● **What to do**:
Copy nothing but the lines below running from the line containing "Calculations on Y₅Co₂B₆" through the line containing "NiAg2Cu3 (C2/m), (100)", both end lines included.

[Excerpts from a dataset]
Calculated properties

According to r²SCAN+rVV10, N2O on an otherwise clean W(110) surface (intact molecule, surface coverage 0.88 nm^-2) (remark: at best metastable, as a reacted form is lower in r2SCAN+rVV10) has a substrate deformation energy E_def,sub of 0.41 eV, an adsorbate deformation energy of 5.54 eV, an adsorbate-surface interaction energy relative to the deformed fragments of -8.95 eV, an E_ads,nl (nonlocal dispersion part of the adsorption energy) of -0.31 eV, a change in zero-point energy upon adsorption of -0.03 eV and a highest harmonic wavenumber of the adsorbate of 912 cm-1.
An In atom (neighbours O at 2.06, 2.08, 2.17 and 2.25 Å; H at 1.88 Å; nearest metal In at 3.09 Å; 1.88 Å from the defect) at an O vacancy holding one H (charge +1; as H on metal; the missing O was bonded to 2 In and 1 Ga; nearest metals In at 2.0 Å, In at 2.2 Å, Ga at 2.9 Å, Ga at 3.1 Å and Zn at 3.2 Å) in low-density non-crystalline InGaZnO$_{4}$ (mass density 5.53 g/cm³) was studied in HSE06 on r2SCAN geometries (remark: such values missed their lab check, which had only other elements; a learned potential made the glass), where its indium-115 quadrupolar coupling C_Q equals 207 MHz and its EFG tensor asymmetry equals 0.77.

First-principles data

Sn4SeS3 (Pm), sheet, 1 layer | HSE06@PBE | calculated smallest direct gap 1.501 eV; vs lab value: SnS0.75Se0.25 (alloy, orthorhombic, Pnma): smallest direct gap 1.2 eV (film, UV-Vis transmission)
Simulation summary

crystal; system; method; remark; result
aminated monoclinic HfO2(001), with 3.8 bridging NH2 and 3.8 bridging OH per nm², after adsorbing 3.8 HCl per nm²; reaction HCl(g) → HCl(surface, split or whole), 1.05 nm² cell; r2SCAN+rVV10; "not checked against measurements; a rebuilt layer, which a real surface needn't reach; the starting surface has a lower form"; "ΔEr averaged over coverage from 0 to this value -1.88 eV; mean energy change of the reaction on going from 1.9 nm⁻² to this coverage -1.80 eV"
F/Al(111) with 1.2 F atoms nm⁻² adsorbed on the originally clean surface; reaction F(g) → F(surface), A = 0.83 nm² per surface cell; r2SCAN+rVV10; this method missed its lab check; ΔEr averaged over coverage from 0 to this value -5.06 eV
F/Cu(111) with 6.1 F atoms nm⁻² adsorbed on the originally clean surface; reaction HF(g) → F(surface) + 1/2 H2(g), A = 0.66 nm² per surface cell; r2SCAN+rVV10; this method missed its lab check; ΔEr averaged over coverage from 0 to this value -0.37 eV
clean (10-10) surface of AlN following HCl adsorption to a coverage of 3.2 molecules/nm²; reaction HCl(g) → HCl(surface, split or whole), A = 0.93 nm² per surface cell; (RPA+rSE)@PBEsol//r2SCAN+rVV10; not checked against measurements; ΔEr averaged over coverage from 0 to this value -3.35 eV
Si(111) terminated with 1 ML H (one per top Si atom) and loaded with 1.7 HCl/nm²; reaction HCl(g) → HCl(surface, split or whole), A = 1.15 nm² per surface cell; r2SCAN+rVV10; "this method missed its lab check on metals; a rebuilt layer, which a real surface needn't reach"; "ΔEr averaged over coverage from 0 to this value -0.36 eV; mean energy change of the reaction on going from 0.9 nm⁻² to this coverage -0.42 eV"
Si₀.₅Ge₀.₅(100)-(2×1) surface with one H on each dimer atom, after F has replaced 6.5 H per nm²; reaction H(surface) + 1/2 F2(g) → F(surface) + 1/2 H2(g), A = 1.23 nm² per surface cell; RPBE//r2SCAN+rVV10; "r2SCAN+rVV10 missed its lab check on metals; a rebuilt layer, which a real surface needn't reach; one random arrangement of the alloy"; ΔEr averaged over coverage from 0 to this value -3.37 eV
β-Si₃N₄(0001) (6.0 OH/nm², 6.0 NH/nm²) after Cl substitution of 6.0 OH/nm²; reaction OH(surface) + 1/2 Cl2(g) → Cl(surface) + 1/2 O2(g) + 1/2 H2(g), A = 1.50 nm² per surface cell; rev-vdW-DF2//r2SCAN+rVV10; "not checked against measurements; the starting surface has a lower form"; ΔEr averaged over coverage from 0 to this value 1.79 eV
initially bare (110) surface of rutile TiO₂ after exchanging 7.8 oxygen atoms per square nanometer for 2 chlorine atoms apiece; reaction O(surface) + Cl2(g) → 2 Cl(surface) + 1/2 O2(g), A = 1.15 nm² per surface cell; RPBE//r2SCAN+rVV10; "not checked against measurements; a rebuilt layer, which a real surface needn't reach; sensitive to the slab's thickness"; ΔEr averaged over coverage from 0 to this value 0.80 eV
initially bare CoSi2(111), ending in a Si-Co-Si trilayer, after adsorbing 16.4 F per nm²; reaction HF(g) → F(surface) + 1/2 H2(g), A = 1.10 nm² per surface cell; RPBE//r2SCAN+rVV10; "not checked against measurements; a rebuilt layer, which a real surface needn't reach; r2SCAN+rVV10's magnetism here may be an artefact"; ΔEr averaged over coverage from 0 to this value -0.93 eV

--

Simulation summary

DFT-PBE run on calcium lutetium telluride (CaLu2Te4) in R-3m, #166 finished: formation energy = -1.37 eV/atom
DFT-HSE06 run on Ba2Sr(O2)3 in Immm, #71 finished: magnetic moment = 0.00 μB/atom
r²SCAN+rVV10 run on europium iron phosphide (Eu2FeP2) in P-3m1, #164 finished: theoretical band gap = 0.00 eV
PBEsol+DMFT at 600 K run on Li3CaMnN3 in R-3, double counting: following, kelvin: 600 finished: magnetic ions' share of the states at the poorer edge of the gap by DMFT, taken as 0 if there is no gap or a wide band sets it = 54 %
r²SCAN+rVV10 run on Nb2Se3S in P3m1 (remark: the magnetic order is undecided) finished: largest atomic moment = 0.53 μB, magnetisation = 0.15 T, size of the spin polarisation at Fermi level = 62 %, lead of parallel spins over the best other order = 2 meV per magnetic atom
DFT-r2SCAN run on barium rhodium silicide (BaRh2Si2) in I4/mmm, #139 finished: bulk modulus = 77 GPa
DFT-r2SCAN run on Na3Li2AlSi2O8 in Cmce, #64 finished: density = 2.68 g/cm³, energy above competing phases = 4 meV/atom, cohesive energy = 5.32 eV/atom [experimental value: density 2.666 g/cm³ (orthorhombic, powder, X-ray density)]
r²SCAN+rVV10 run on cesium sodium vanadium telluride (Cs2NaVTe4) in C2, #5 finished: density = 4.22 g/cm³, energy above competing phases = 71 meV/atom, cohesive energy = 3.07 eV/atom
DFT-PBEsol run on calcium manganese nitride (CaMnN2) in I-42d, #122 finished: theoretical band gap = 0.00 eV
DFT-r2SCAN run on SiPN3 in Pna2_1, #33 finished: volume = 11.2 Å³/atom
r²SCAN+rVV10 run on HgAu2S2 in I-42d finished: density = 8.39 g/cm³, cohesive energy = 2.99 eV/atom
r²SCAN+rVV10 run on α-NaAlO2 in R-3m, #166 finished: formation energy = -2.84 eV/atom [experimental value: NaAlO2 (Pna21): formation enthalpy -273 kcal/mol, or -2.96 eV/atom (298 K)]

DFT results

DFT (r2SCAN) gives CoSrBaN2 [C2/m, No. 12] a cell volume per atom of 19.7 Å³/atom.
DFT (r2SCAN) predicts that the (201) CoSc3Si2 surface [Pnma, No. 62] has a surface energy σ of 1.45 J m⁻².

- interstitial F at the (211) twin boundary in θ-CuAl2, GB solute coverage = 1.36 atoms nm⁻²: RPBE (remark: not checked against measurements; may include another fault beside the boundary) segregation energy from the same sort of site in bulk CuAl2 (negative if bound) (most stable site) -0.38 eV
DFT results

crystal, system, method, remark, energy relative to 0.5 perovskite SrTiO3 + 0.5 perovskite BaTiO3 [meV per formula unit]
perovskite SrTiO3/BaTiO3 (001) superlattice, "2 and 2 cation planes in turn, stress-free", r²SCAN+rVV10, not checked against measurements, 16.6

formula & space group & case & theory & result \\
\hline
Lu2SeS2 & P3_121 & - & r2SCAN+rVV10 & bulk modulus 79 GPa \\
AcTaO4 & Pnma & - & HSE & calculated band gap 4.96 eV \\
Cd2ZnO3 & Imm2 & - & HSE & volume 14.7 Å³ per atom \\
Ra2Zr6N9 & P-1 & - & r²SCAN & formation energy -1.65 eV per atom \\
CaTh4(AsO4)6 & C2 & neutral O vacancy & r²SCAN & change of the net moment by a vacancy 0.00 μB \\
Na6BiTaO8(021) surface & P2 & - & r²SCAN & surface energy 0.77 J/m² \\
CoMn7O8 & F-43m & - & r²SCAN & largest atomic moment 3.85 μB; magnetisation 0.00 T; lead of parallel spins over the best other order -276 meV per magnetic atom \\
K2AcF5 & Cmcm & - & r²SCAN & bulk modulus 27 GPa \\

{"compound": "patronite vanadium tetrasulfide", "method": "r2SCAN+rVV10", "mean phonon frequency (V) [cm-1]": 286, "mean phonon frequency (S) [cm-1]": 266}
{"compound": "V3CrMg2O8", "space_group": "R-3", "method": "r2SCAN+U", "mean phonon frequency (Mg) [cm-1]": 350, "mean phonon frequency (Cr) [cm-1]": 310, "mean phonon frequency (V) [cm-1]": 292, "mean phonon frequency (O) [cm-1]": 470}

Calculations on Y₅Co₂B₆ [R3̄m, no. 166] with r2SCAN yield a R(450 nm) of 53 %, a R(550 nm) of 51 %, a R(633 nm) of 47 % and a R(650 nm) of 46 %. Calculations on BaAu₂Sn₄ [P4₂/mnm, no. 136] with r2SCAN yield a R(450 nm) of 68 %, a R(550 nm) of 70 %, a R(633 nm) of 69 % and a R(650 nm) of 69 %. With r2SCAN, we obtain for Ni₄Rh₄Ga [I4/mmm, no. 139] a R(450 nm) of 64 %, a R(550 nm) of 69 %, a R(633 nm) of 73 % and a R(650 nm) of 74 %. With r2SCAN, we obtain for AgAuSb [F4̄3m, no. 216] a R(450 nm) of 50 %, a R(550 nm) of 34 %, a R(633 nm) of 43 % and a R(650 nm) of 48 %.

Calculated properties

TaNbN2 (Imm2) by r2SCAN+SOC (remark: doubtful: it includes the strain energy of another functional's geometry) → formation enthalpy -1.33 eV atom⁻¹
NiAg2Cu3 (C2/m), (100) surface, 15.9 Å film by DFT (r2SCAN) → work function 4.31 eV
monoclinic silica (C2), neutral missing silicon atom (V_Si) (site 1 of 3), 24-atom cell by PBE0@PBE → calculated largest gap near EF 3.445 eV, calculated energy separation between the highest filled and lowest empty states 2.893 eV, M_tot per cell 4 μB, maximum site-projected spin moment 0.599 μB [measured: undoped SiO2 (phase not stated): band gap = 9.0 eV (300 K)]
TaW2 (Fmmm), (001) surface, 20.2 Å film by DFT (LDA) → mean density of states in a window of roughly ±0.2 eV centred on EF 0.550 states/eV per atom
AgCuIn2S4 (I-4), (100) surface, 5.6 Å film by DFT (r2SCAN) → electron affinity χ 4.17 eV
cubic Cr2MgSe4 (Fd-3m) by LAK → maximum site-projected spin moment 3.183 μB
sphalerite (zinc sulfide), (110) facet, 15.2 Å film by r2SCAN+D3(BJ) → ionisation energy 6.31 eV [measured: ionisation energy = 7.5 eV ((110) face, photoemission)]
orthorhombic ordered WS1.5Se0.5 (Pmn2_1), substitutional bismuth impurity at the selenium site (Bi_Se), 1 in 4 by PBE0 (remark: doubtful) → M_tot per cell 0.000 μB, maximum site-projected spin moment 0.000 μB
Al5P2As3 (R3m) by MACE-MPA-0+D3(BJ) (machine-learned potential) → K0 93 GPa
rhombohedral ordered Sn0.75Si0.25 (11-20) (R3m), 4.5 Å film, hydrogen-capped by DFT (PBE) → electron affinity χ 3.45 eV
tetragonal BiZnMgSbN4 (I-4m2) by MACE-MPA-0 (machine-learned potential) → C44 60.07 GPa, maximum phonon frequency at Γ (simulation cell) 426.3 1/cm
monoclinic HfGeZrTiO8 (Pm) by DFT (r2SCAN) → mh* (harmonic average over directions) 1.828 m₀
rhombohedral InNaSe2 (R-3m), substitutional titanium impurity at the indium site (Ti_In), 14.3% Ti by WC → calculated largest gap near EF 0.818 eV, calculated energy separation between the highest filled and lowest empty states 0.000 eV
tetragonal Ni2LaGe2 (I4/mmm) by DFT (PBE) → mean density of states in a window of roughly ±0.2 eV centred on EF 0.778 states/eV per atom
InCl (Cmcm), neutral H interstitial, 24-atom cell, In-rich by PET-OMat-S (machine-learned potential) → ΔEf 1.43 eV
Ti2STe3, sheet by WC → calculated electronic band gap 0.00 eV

● **Response area**:
Calculations on Y₅Co₂B₆ [R3̄m, no. 166] with r2SCAN yield a R(450 nm) of 53 %, a R(550 nm) of 51 %, a R(633 nm) of 47 % and a R(650 nm) of 46 %. Calculations on BaAu₂Sn₄ [P4₂/mnm, no. 136] with r2SCAN yield a R(450 nm) of 68 %, a R(550 nm) of 70 %, a R(633 nm) of 69 % and a R(650 nm) of 69 %. With r2SCAN, we obtain for Ni₄Rh₄Ga [I4/mmm, no. 139] a R(450 nm) of 64 %, a R(550 nm) of 69 %, a R(633 nm) of 73 % and a R(650 nm) of 74 %. With r2SCAN, we obtain for AgAuSb [F4̄3m, no. 216] a R(450 nm) of 50 %, a R(550 nm) of 34 %, a R(633 nm) of 43 % and a R(650 nm) of 48 %.

Calculated properties

TaNbN2 (Imm2) by r2SCAN+SOC (remark: doubtful: it includes the strain energy of another functional's geometry) → formation enthalpy -1.33 eV atom⁻¹
NiAg2Cu3 (C2/m), (100) surface, 15.9 Å film by DFT (r2SCAN) → work function 4.31 eV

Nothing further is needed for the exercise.